Lilacs don't need to be fertilized. However, fertilizing in early spring may help give blooms a boost, provided there is not too much nitrogen, which will result in insufficient flowering. Use an all-purpose fertilizer such as a 10-10-10, watered in well. And tough as lilacs are, they need supplemental water during periods of drought.
Spring or fall is the best time to plant lilac bushes. If planting more than one lilac bush, space them at least 5 feet apart to prevent overcrowding, even if you plan to use them as a privacy hedge.
Lilac bushes are occasionally bothered by insect pests, such as borers. Watch for signs of pest problems and treat immediately.

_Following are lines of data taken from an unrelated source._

Within ML-r²SCAN, amorphous SiO2/HfO2 with an oxide layer of 50% Lu and 50% Yb (remark: a learned potential made the glass; this method failed a lab check; the HfO2 is largely crystalline) is found to have a threshold voltage shift ΔV_th of -0.262 V.
the junction between PbTiO₃ and KNb₀.₅Ta₀.₅O₃ on BaZr₀.₅Ti₀.₅O₃(001) was studied in an ML model of a dielectric-dependent hybrid+SOC (remark: this method failed a lab check), where its barrier height for holes going from PbTiO₃ to KTa₀.₅Nb₀.₅O₃ equals 0.84 eV.
Within ML-r²SCAN+rVV10, monoclinic K₂LaCl₈ (#12) is found to have an effective mass of holes of 5.5 m_e.
Within ML-r²SCAN, amorphous Sr67Si32B1 oxide (remark: a learned potential made the glass) is found to have an ε_s of 11.1.
monoclinic NaHoV₄O₁₂ (#14) was studied in ML-r²SCAN, where its electron effective mass m* equals 7.9 m_e.
A V_F⁰ center in hexagonal CaMgF₄ (#179) (under fluorine-rich conditions) was studied in ML-r²SCAN, where its energy of formation equals 6.94 eV.
Within ML-r²SCAN with HSE06 band edges, Mn on O's site in Fr2Hf(BO3)2 (R-3m) (remark: further charges may be stable) is found to have a donor level (+/0) above E_v of 2.86 eV.
The Rb–In antisite pair in tetragonal RbInPo₂ (#140) (charge: 0) was studied in ML-r²SCAN, where its E_f (close antisite pair) equals 2.78 eV.
A N_Se center in monoclinic BaAsSe₃ (#14) (under the most favorable growth conditions for the defect) was studied in ML-r²SCAN+rVV10 with HSE06 band edges (remark: further charges may be stable), where its defect formation enthalpy with the Fermi energy at midgap equals 3.33 eV.
The (101̄0) surface of hexagonal PrPtIn (#189) was studied in ML-r²SCAN, where its work function equals 3.10 eV.
Within ML-r²SCAN+rVV10, C2/m CuAl(11-2) on Fd-3m C(111), fit 3 (remark: this method failed a lab check) is found to have a separation work of 4.76 J m-2.
Within ML-r²SCAN, the (311) surface of orthorhombic La₂NdAl₂InO₉ (#64) is found to have a specific surface energy of 1.46 J m-2.
amorphous Fe79P21 oxide was studied in ML-r²SCAN+rVV10 (remark: a learned potential made the glass), where its density ρ equals 4.28 g/cm^3.
Within ML-r²SCAN, the (31̄2̄1) surface of rhombohedral Ag₆MgF₈ (#148) (from the bulk band edges) is found to have an ionization energy of 6.38 eV.
Within ML-r²SCAN+rVV10, triclinic MoH₅C₉O₃F₃ (#1) is found to have an effective mass of holes of 15.3 m_e.
Within ML-r²SCAN, the (023) surface of monoclinic V₈O₃N (#10) is found to have a work function of 3.77 eV.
At the ML-r²SCAN+rVV10 level, CaHgMo2O8 in P21/c shows a mh of 3.21 m0.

A fitted model's guesses for known or invented materials (not first-principles results)

Task: estimate the ML model of a dielectric-dependent hybrid+SOC result for PbSn0.75Ti0.25O3/PbSnO3 on LaAl0.25Sc0.75O3(001) (remark: this method failed a lab check).
Answer: ΔEc (PbSnO3 relative to PbSn0.75Ti0.25O3) -0.32 eV

Q: What does an ML model of the study of adsorption in HSE06 (starting from r2SCAN's structures) give for a monoclinic AuGa3Sc6(001) slab [P21/m]?
A: The OH adsorption energy (HSE06) is -2.51 eV.

Task: estimate the ML-r²SCAN result for Li3CuSe3Br4 [Pmna].
Answer: effective hole mass 2.81 m0

Q: What does ML-HSE06 with spin-orbit coupling give for tetragonal AsCa2Li2N [I-42d]?
A: The estimated E_gap is 1.97 eV.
formula & functional & remark & Young's modulus E [GPa] \\
\hline
glassy In$_{21}$Ge$_{3}$Te$_{76}$ (at.%) & ML-r²SCAN+rVV10 & a learned potential made the glass & 22.7 \\
glassy Ge$_{54}$Sb$_{31}$S$_{15}$ (at.%) & ML-r²SCAN+rVV10 & a learned potential made the glass & 50.0 \\
amorphous In45Hf39Cu16 oxide & ML-r²SCAN+rVV10 & a learned potential made the glass & 117 \\
glassy (SnO$_{2}$)$_{0.56}$(HfO$_{2}$)$_{0.35}$(WO$_{3}$)$_{0.09}$ & ML-r²SCAN+rVV10 & a learned potential made the glass & 123 \\
glassy (In$_{2}$O$_{3}$)$_{0.22}$(SnO$_{2}$)$_{0.403}$(ZnO)$_{0.34}$(Ga$_{2}$O$_{3}$)$_{0.038}$ & ML-r²SCAN+rVV10 & a learned potential made the glass & 112 \\
glassy (HfO$_{2}$)$_{0.773}$(Al$_{2}$O$_{3}$)$_{0.227}$ & ML-r²SCAN+rVV10 & a learned potential made the glass & 155 \\
glassy (Ta$_{2}$O$_{5}$)$_{0.321}$(SrO)$_{0.507}$(Al$_{2}$O$_{3}$)$_{0.172}$ & ML-r²SCAN+rVV10 & a learned potential made the glass & 77 \\
glassy Sb$_{11}$Te$_{37}$Se$_{52}$ (at.%) & ML-r²SCAN+rVV10 & a learned potential made the glass & 17.5 \\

Spraying with soapy water may be sufficient, but if heavy infestations occur, pruning the entire plant may be necessary for lilac tree care and health.
The unrelated chinaberry (Melia azedarach) and mock-oranges (Philadelphus) are sometimes called "lilac," too.
To bring lilacs into the house, be sure to cut the branches in the morning with pruning shears and plunge them immediately into air-temperature water.
For your vase water, combine 1 teaspoon sugar, 1 teaspoon bleach, 2 teaspoons citrus juice and 1 quart lukewarm water. Cut stems at 45-degree angles and make two 1-inch crossing splits from the base to facilitate water uptake. Keep the vase out of direct sunlight, and re-cut any limp stems.
Don't tie daffodil leaves
You can't be a neat freak and like daffodils -- because you should never, I repeat, never cut or tie off the leaves of daffodils after they finish their bloom. If you do, you'll reduce the leaf surface area and thereby the energy the bulb receives to produce next spring's flowers.
Interplant the bulbs with another, slow-to-emerge perennial so the new plants come in as the daffodils turn brown.